Providing a unique key: Most SQL database engines create a default index using the primary key column from a table. This column expects a unique value for each row. As a result, when you create a primary key column for indexing, you also get a unique key that can serve as an ID to identify a specific row throughout the rest of an application. For example, an ID column of a table containing student registration numbers might hold the value for a specific student’s unique registration number.
Improving record sorting: The index for a column is sorted in a logical order. Thus, SQL queries that ORDER results in either ascending (ASC) or descending (DESC) order experience a boost in performance if the query uses the indexed column in its ORDER BY statement.
Speeding up look-ups: Besides the SELECT query, using an indexed column in a WHERE clause can speed up lookup for UPDATE and DELETE queries. In other words, indexes can prevent the database system from looking through all the rows in a table when it only needs to update or delete specific rows.
How database indexing works under the hood
By default, an SQL database looks up specific rows from a table by scanning the table. A table scan, also called a sequential scan, means reading each row in a table in sequential order. Then, a WHERE clause tests specific columns for the condition queried.
That scenario occurs when querying a table without an index. Database indexing eliminates the need for sequential reads. Instead, the index file contains pointers to the row with the key value. The index is a sorted list, hence, it’s easier for the database system to search through its records.
In a clustered index, data is broken down into smaller nodes in a tree format, as shown below:
Here, the index has three nodes at the intermediate level. Each node contains its own set of data leaves. Each leaf page contains 200 data rows, and in order to fetch data within a specific range, the request moves through each level, passing through only the nodes that lead to the data. For example, to retrieve a row with key 805, the search starts at the root node and passes through the third intermediate index row, down to leaf pages 801–1000. As a result, there’s less actual disk I/O as compared to a full table scan.
Clustered vs. non-clustered indexing
For most SQL databases like MySQL and SQL Server, an index is either a clustered index or a non-clustered index.
A clustered index is also called a primary index in SQL database engines like MySQL. This is partly because the clustered index uses the primary key column for the index. Because each table can have only one primary index per table, each table can also have only one clustered index.
Non-clustered indexes are secondary indexes. Instead of using the primary key column to index the database, a non-clustered index can be created from any column you intend to use in your WHERE clause to speed up lookups. Non-clustered indexes can use multiple columns depending on the database design requirements. As a result, you can have more than one clustered index for a single table.
How to create an index in a database table
There are two main ways to create an index for a table. The first option uses a primary key column. The other option creates an index from any column that will be used to search for specific rows. It is possible to create indexes for tables without data; for our examples, we’ll focus on a table with no data.
How to create an index using a primary key
Creating an index using a primary key is as easy as adding a column with the primary key constraint to a table.
To create a table of students with an ID column that will serve as both the primary key and index, run the following SQL query:
CREATE TABLE students(id int PRIMARY KEY, full_name varchar(100) NOT NULL, date_of_birth date);
This query creates a new table called students in a MySQL database.

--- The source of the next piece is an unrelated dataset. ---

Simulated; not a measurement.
{"formula": "BaPd(IO3)4", "space_group": "P1", "property": "relaxed structure and ground state", "method": {"name": "r²SCAN+rVV10", "program": "dft", "spin_orbit_shift_from": {"band gap": "r²SCAN+rVV10+SOC", "formation energy": "r²SCAN+rVV10+SOC"}, "in_general": "The crystal is relaxed with density functional theory in a plane-wave PAW code, using r²SCAN+rVV10, with spin. That is r²SCAN, a meta-GGA functional, with the nonlocal rVV10 term for dispersion forces. DFT starts from a learned potential's guess (PET-MAD or PET-OMat) where that lies near the starting structure, and from the starting structure too where the guess goes far. A few collinear magnetic orders are tried wherever a moment survives, and the relaxation keeps the starting symmetry unless such an order lowers it. All this is at 0 K, for perfectly ordered crystals, without zero-point energy, spin–orbit coupling or a Hubbard U."}, "values": {"volume_Å3_per_atom": 16.0, "density_g_per_cm3": 5.44, "formation_energy_eV_per_atom": -0.782, "cohesive_energy_eV_per_atom": 3.38, "band_gap_eV": 2.34, "least_direct_gap_eV": 2.43, "formation_energy_with_spin_orbit_eV_per_atom": -0.769, "band_gap_with_spin_orbit_eV": 2.23, "magnetic_order": "none"}, "structure": {"cell": {"a": 5.67, "b": 7.26, "c": 7.997, "alpha": 105.63, "beta": 93.33, "gamma": 112.55}, "sites": [["Ba", "1a", 0.0089, 0.0011, -0.0057], ["Pd", "1a", 0.2079, 0.9969, 0.4781], ["I", "1a", 0.302, 0.6826, 0.6839], ["I", "1a", 0.3166, 0.6488, 0.1727], ["I", "1a", 0.6195, 0.3435, 0.8468], ["I", "1a", 0.6822, 0.3126, 0.3433], ["O", "1a", 0.0371, 0.3969, 0.1032], ["O", "1a", 0.0679, 0.7698, 0.5918], ["O", "1a", 0.1069, 0.7931, 0.2342], ["O", "1a", 0.1613, 0.6786, 0.8832], ["O", "1a", 0.284, 0.2047, 0.7176], ["O", "1a", 0.3329, 0.224, 0.3625], ["O", "1a", 0.4431, 0.6596, 0.3898], ["O", "1a", 0.4944, 0.3267, 0.0507], ["O", "1a", 0.5731, 0.9386, 0.7742], ["O", "1a", 0.6332, 0.6017, 0.8663], ["O", "1a", 0.675, 0.0615, 0.2191], ["O", "1a", 0.8132, 0.3272, 0.5621]], "relaxed_in": "r²SCAN+rVV10", "starting_structure": "a measured one from the Crystallography Open Database", "before_relaxation": {"space_group": "P1", "cell": {"a": 5.753, "b": 7.33, "c": 8.119, "alpha": 105.49, "beta": 94.39, "gamma": 112.42}, "sites": [["Ba", "1a", 0, 0, 0], ["Pd", "1a", 0.2128, 0.9973, 0.4757], ["I", "1a", 0.2985, 0.6913, 0.6889], ["I", "1a", 0.3077, 0.6441, 0.1756], ["I", "1a", 0.6072, 0.3428, 0.8489], ["I", "1a", 0.6821, 0.307, 0.3455], ["O", "1a", 0.0314, 0.3975, 0.0949], ["O", "1a", 0.0744, 0.7745, 0.5884], ["O", "1a", 0.1074, 0.7906, 0.2329], ["O", "1a", 0.1694, 0.6942, 0.8845], ["O", "1a", 0.2884, 0.212, 0.7066], ["O", "1a", 0.3424, 0.2166, 0.3568], ["O", "1a", 0.4244, 0.6466, 0.3865], ["O", "1a", 0.4844, 0.3097, 0.0453], ["O", "1a", 0.5784, 0.938, 0.7711], ["O", "1a", 0.6264, 0.6029, 0.8772], ["O", "1a", 0.6944, 0.0628, 0.227], ["O", "1a", 0.8134, 0.3406, 0.5641]]}}, "measured": ["Measured at an unlisted temperature: a = 5.753 Å, b = 7.330 Å, c = 8.119 Å, α = 105.49°, β = 94.39° and γ = 112.42° (Sun et al., Inorganic Chemistry, 2010; COD 4316840). The relaxed volume is 3.6% smaller. In the measured cell, the relaxed fractional coordinates put every atom within 0.13 Å of its measured place."], "notes_on_the_results": {"notes": ["Relaxed BaPd(IO₃)₄: space group P1, 18 atoms in the primitive cell, 16.00 Å³ per atom, 5.44 g/cm³", "Neighbours: Ba has 10 O at 2.71 to 3.31 Å [2 more O at 3.86 to 3.90 Å]. Pd has 4 O (1 at 1.99, 1 at 2.00 and 2 at 2.02 Å) [PdO₄ square, angles 86 to 94°]. I1, I2, I3 and I4 have 3 O at 1.81 to 1.87 Å [IO₃ trigonal pyramid]. O1, O4, O8, O9, O10 and O11 have 1 I at 1.81 to 1.83 Å and 1 Ba at 2.71 to 2.77 Å. O2, O5 and O6 have 1 I at 1.86 to 1.87 Å, 1 Pd at 1.99 to 2.02 Å (I–O–Pd 114 to 120°) and 1 Ba at 3.03 to 3.31 Å. O3 has 1 I at 1.87 Å, 1 Pd at 2.00 Å (I–O–Pd 116°) and 1 Ba at 2.89 Å. O7 and O12 have 1 I at 1.81 to 1.82 Å. The shortest Ba–Pd distance is 3.98 Å.", "Formation energy: −0.782 eV per atom, from bcc Ba (space group Im-3m), fcc Pd (space group Fm-3m, ferromagnetic in r²SCAN+rVV10, unlike the real metal; the moments lower it by about 10 meV per atom), solid I₂ (space group Cmce) and O₂ molecules.", "Magnetism: no moments survive from a start with parallel spins.", "Band gap (r²SCAN+rVV10): 2.34 eV, indirect, from the zone-boundary point k = (0, 0, 0.5) to a point near k = (0.11, 0.39, −0.33). The least direct gap is 2.43 eV, at a point near k = (−0.45, 0.15, 0.49). Here k is in the reciprocal axes of the conventional cell.", "Band gap in r²SCAN+rVV10, with spin–orbit coupling: 2.23 eV, against 2.34 eV without it. With it the least direct gap is 2.34 eV.", "In r²SCAN+rVV10 the coupling raises the formation energy by 0.013 eV per atom, to −0.769."]}, "run_times": {"this_calculation": ["r²SCAN+rVV10 single point, 2 runs (18 atoms): 11 s (36 k-points, spin-polarised) and 15 s (140 k-points) on 16 vCPUs (AMD EPYC).", "r²SCAN+rVV10 single point (18 atoms, 24 k-points): 16 s on 4 vCPUs (Intel Xeon).", "r²SCAN+rVV10 relaxation (18 atoms, 36 k-points, 9 steps): 32 s on 16 vCPUs (Intel Xeon).", "r²SCAN+rVV10 single point with band energies, 3 runs (18 atoms, 48 k-points): from 8 s (bands at 15 k-points) to 32 s (bands at 143 k-points) on 16 vCPUs, summing to 53 s.", "r²SCAN+rVV10+SOC single point with band energies, 2 runs (18 atoms, 24 k-points): 17 s (with a search for the band edges over many further k-points) and 39 s (bands at 16 k-points) on 16 vCPUs.", "Together these used 46 vCPU-minutes."]}}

It also generates an index for the ID column of the new table.
To verify that this query creates an index for the students table, run the following SQL query:
SHOW INDEX FROM students;
The following screenshot shows the result of running the SHOW INDEX query.
Flagging a column as the primary key for a table is sufficient to create a primary index, also called a clustered index. However, because there can be only one primary key column per table in MySQL, you can only use a single column for this type of index. The next example shows how to create an index with multiple columns.

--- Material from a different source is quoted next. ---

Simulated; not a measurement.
{"formula": "Au4In3Sn", "space_group": "Pmm2", "property": "relaxed structure and formation energy", "method": {"name": "r²SCAN", "program": "dft", "known_error": "On alloys and other crystals with few anions or none in our tests, it missed measured formation enthalpies by 0.05 eV per atom and volumes by 1.5% on average. Its competing phases and elements may have used any of our builds. Put on one zero, their energies agreed within 0.13 meV per atom in nine of ten, but about one magnetic run in fifty ended in another state."}, "notes": ["A learned potential took the relaxation's first steps, and DFT finished it. No distortion of lower symmetry was looked for, except any that an order of spins or orbitals brings, so the crystal may be unstable against one.", "The values with spin–orbit coupling rest on a further run, with no atom moved. All the others leave it out.", "The hull is built from a list of measured and predicted phases of these elements, in the same method. Most of those were relaxed by a learned potential and then loosely by DFT, which in a few left the potential's cell as it was.", "In our tests the cohesive energies of 22 transition metals missed by 0.4 eV per atom on average, and a compound carries its elements' errors in proportion.", "The states at the Fermi level are averaged over about 0.1 eV.", "A label such as Au1 counts that element's sites, in the structure's order.", "The formation energy is relative to fcc Au, tetragonal In and grey Sn.", "Our list of phases has no other structure of this formula, so none was compared.", "The relaxed crystal is itself among the listed phases, one from the Materials Project.", "r²SCAN puts grey tin, the reference for Sn, about 0.1 eV per atom too far below white tin, the metal (against the real difference in Mehl et al., arXiv:2010.07168). So a metal's formation energy can be about 0.1 eV too high for each Sn atom, as our fit to measured intermetallics also finds, with a wide scatter. That changes its energy above the hull only where elemental Sn is a competing phase."], "values": {"formation_energy_eV_per_atom": -0.227, "energy_above_hull_meV_per_atom": 20, "cohesive_energy_eV_per_atom": 3.25, "band_gap_eV": 0.0, "states_at_fermi_level_per_eV_per_atom": 0.3, "unenhanced_sommerfeld_coefficient_mJ_per_K2_per_mol_of_atoms": 0.71, "density_g_per_cm3": 12.23, "volume_Å3_per_atom": 21.23, "magnetic_order": "none", "formation_energy_with_spin_orbit_eV_per_atom": -0.231, "band_gap_with_spin_orbit_eV": 0.0, "states_at_fermi_level_with_spin_orbit_per_eV_per_atom": 0.3, "dimensions_of_bonding": 3, "is_polar": true, "nearest_neighbours_Å": {"Au–In": 2.79, "Au–Sn": 2.8}, "neighbours": {"Au1": "3 In (1 at 2.82 and 2 at 3.17 Å), 4 Sn at 2.89 Å and 2 Au at 2.92 Å", "Au2": "5 In (1 at 2.79 and 4 at 2.90 Å), 2 Au at 2.92 Å and 2 Sn at 3.15 Å", "Au3": "7 In (1 at 2.80, 4 at 2.90 and 2 at 3.09 Å) and 2 Au at 2.88 Å", "Au4": "1 Sn at 2.80 Å, 2 Au at 2.88 Å and 6 In (4 at 2.89 and 2 at 3.13 Å)", "In1 and In2": "7 Au at 2.79 to 3.13 Å", "In3": "7 Au (1 at 2.80, 4 at 2.90 and 2 at 3.17 Å)", "Sn": "7 Au (1 at 2.80, 4 at 2.89 and 2 at 3.15 Å)"}, "shortest_distances_of_other_pairs_Å": {"In–In": 3.6, "In–Sn": 3.64, "Sn–Sn": 3.74}, "lowest_mixture_of_other_formulas": [{"formula": "AuIn", "space_group": "Cmcm", "share_of_atoms": 0.5, "formation_energy_eV_per_atom": -0.28, "structure_is_from": "our own calculations"}, {"formula": "Au2InSn", "space_group": "P2_1/m", "share_of_atoms": 0.5, "formation_energy_eV_per_atom": -0.214, "structure_is_from": "Alexandria"}], "energy_above_that_mixture_meV_per_atom": 20}, "structure": {"cell": {"a": 3.735, "b": 4.277, "c": 10.633}, "sites": [["Au", "1a", 0, 0, 0], ["Au", "1b", 0, 0.5, 0.1875], ["Au", "1c", 0.5, 0, 0.5039], ["Au", "1d", 0.5, 0.5, 0.6859], ["In", "1a", 0, 0, 0.7353], ["In", "1b", 0, 0.5, 0.4497], ["In", "1c", 0.5, 0, 0.2409], ["Sn", "1d", 0.5, 0.5, 0.949]], "relaxed_in": "r²SCAN", "before_relaxation": {"source": "a calculated one from the Materials Project", "space_group": "Pmm2", "cell": {"a": 3.769, "b": 4.24, "c": 10.684}, "sites": [["Au", "1a", 0, 0, 0], ["Au", "1b", 0, 0.5, 0.1881], ["Au", "1c", 0.5, 0, 0.5025], ["Au", "1d", 0.5, 0.5, 0.6864], ["In", "1a", 0, 0, 0.7355], ["In", "1b", 0, 0.5, 0.4499], ["In", "1c", 0.5, 0, 0.24], ["Sn", "1d", 0.5, 0.5, 0.9484]]}}, "notes_on_the_results": {"notes": ["No lower state came from starting with parallel spins."]}, "run_times": {"relaxation_and_ground_state": ["r²SCAN single point, 5 runs (8 atoms): from 16 s (210 k-points, light settings) to 39 s (528 k-points) on 4 vCPUs (AMD EPYC), summing to 2.1 min.", "r²SCAN relaxation, 2 runs (8 atoms): 17 s (240 k-points, 8 steps) and 24 s (528 k-points, 6 steps) on 16 vCPUs (AMD EPYC).", "r²SCAN single point with band energies (8 atoms, 270 k-points, bands at 243 k-points): 12 s on 16 vCPUs (AMD EPYC).", "r²SCAN single point with density of states (8 atoms, 120 k-points, 960-point k-mesh for the density of states): 39 s on 4 vCPUs (AMD EPYC).", "r²SCAN+SOC single point with density of states (8 atoms, 120 k-points, 960-point k-mesh for the density of states): 36 s on 16 vCPUs (AMD EPYC).", "Together these used 35 vCPU-minutes."]}}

How to create an index using any column
You can create new indexes in a table using just about any column. Also, you can create multiple indexes using multiple columns. However, creating indexes for too many columns can slow down write operations like UPDATE because you will need to update the indexes during writing.

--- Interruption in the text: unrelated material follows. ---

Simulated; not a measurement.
{"fragment": "cyclo[C(CH2CH3)(O)CHCHCHCH]", "formula": "C7H9O", "face": "Mo(110)", "about": "Part of a network of reactions for the thermal atomic layer deposition of Mo on itself. The slab was cut from the crystal at rev-vdW-DF2's lattice (a = 3.149 Å), and is 6.7 Å thick, with its lowest 50% of atoms held. In rev-vdW-DF2's tests of this slab with Cl, CO and an adatom, a finer k-mesh than the energies' moved an energy of adsorption by up to 0.03 eV (1.5%), a wider cell (where the site was the same) by 0.02 eV (0.8%), and more held layers by 0.02 eV (0.9%), where the percentages are of those energies' mean size. ", "method": "Plane-wave PAW DFT. rev-vdW-DF2 made the structures and vibrations, from starts that learned potentials proposed, and r²SCAN+rVV10, optB88-vdW and RPBE are single points on those structures. optB88-vdW is close kin to rev-vdW-DF2, so their agreement shows little, and RPBE has no dispersion, so it binds large fragments too weakly. A star marks what is adsorbed. Each fragment is alone in its cell on a clean face, where a film that grows is crowded and rough. Energies are electronic, with no zero-point energy unless they say so. The slab is Mo64, with its lowest 32 atoms held, in a cell of 1.12 nm² by 25 Å, with a dipole correction. Its k-mesh is 2×2 shifted for structures and 3×3 for energies, which are extrapolated from a Gaussian smearing of 0.2 eV. Each energy had a search for lower electronic states. rev-vdW-DF2's also tested for a magnet, and the other methods have spin only where it found one. Free molecules and solids were relaxed in rev-vdW-DF2 too, in cells and meshes of their own, and each method has one cutoff for them and the slab. Atoms count as bonded within 1.22 times the sum of their covalent radii plus 0.1 Å, and hollows of different stacking aren't told apart.", "search": "The learned potential PET-MAD relaxed 112 starts, which were made by docking it at random sites. It then tried 96 changes to the lowest. Another learned potential relaxed 144 more starts. DFT relaxed 5 of the proposed structures.", "known_errors": ["Against 9 binding energies of H, O and small molecules on Ru, Rh and Ir, derived from measurements, the mean absolute error was 0.33 eV (29% of the mean size) in rev-vdW-DF2, 0.49 (43%) in r²SCAN+rVV10, 0.33 (29%) in optB88-vdW and 0.29 (25%) in RPBE. In rev-vdW-DF2, all of them were too strong. RPBE's error is mostly that of NH₃ and two alkanes, which it binds too weakly or not at all. In rev-vdW-DF2, 7 differences between them of over 0.2 eV (0.61 on average) were 25% off, and 100% had the right sign. So rev-vdW-DF2 missed our pass mark (0.2 eV and 25%, with differences under 50% off and 85% right in sign). Trends between faces are barely tested. No measured case had a halogen, a precursor or a large ligand, or was on Mo or a compound.", "A random 75 early fragments were searched again, about three times as hard and from another seed. In rev-vdW-DF2 that found a state over 0.1 eV lower (3% of a mean formation energy) in 6 of them, by at most 0.8 eV. The larger ones among them had had about 50 to 65 starts on PET-MAD, where later ones have 112."], "first_starts_that_became_something_else_on_PET-MAD": {"CH3CH2C(O)CHCHCHCH*": 18, "[CH3][CH2][C]12[CH][CH][CH][CH]1[O]2*": 3, "cyclo[C(CH2CH3)(O)CHCCHCH]* + H*": 2, "cyclo[C(CH2CH3)(O)CCHCHCH]* + H*": 2, "others": 2}, "formation_energy_eV": {"reaction": "7 CH4(g) + H2O(g) → cyclo[C(CH2CH3)(O)CHCHCHCH]* + 10.5 H2(g)", "rev-vdW-DF2": 4.25, "r²SCAN+rVV10": 4.91, "optB88-vdW": 4.27, "RPBE": 7.09, "range": "2.84 eV, 55% of their mean size (0.66 eV without RPBE)", "signs": "agree"}, "in_rev-vdW-DF2": {"bonded": "O to 2 Mo; C to 1 Mo (×2); C to 3 Mo; C to 2 Mo", "bonds_to_the_slab_Å": {"O9–Mo(s)": [2.1, 2.11], "C10–Mo(s)": [2.19], "C12–Mo(s)": [2.38, 2.58, 2.67], "C14–Mo(s)": [2.15], "C16–Mo(s)": [2.36, 2.52]}, "own_bonds_Å": {"C1–C5": 1.53, "C5–C8": 1.53, "C8–O9": 1.48, "C8–C10": 1.53, "C10–C12": 1.48, "C12–C14": 1.49, "C8–C16": 1.54, "C14–C16": 1.48}, "bader_charge_e": -1.52, "bader_charges_e": {"C1": 0.03, "C5": 0.06, "C8": 0.42, "O9": -1.06, "C10": -0.23, "C12": -0.29, "C14": -0.23, "C16": -0.3}, "work_function_eV": {"clean": 4.84, "with_it": 4.14}, "d_band_centre_of_the_bonded_atoms_when_clean_eV": -0.21, "largest_move_of_a_slab_atom_Å": 0.13, "wavenumbers_cm-1": "73 87 105 125 164 218 251 261 288 393 433 465 498 574 585 632 673 716 747 762 778 840 886 916 926 942 944 1005 1019 1045 1079 1135 1177 1205 1231 1250 1278 1309 1361 1418 1447 1451 2826 2923 2945 2958 3010 3018 3020 3041 3060", "poses_and_their_eV_above_it_on_the_structures_mesh": [["O to 2 Mo; C to 1 Mo (×2); C to 3 Mo; C to 2 Mo", 0.0], ["O to 2 Mo; C to 1 Mo (×2); C to 2 Mo (×2)", 0.02], ["O to 3 Mo; C to 2 Mo (×2); C to 1 Mo (×2)", 0.12], ["O to 3 Mo; C to 2 Mo (×3); C to 1 Mo", 0.17], ["O to 3 Mo; C to 2 Mo (×3); C to 1 Mo", 0.2]], "structure_Å": "C1 0.00 0.00 4.32; H2 -0.31 0.85 3.70; H3 -0.73 -0.81 4.18; H4 -0.05 0.31 5.37; C5 1.42 -0.45 3.97; H6 2.13 0.38 4.14; H7 1.74 -1.29 4.61; C8 1.58 -0.90 2.52; O9 1.19 0.24 1.67; C10 0.80 -2.17 2.17; H11 -0.09 -2.40 2.75; C12 1.79 -3.25 1.96; H13 1.57 -4.28 2.31; C14 3.16 -2.73 2.20; H15 3.86 -3.25 2.86; C16 3.04 -1.26 2.16; H17 3.81 -0.68 2.68; Mo(s) -0.18 0.24 0.08; Mo(s) 2.62 0.15 0.12; Mo(s) 0.69 -2.46 0.00; Mo(s) 1.69 -4.96 0.03; Mo(s) 3.51 -2.34 0.12"}, "run_times": ["a search for a fragment's poses with the learned potential PET-MAD (81 atoms): 700 s on 16 vCPUs (Intel Xeon).", "relaxations with a learned potential, and not DFT (81 atoms): 22 s on one shared H100.", "rev-vdW-DF2 relaxation of a slab, 6 runs (64 to 81 atoms): 29 to 335 s each on 16 vCPUs (AMD EPYC).", "rev-vdW-DF2 single point on a slab, with a search for lower electronic states, 4 runs (64 to 81 atoms): 20 to 336 s each on 16 vCPUs (AMD EPYC).", "r²SCAN+rVV10 single point on a slab, with a search for lower electronic states, 2 runs (64 to 81 atoms): 166 to 215 s each on 16 vCPUs (AMD EPYC, Intel Xeon).", "optB88-vdW single point on a slab, with a search for lower electronic states, 2 runs (64 to 81 atoms): 41 to 138 s each on 16 vCPUs (AMD EPYC, Intel Xeon).", "RPBE single point on a slab, with a search for lower electronic states, 2 runs (64 to 81 atoms): 45 to 65 s each on 16 vCPUs (AMD EPYC, Intel Xeon).", "rev-vdW-DF2 force constants of an adsorbate by finite differences in the DFT code, 3 runs (81 atoms): 524 to 839 s each on 16 vCPUs (AMD EPYC, Intel Xeon)."]}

For example, to create a new index using the full_name column from the students table in the previous example, you could run the following query:
CREATE INDEX idx_fullname ON students (full_name);
After running the query, you can run the SHOW INDEX query to verify that there is a new index.
The result for SHOW INDEX should show two indexes, as in the screenshot below.
To use either the index in the first or second example, you can add the columns id or full_name to a WHERE clause for SELECT, DELETE, or UPDATE.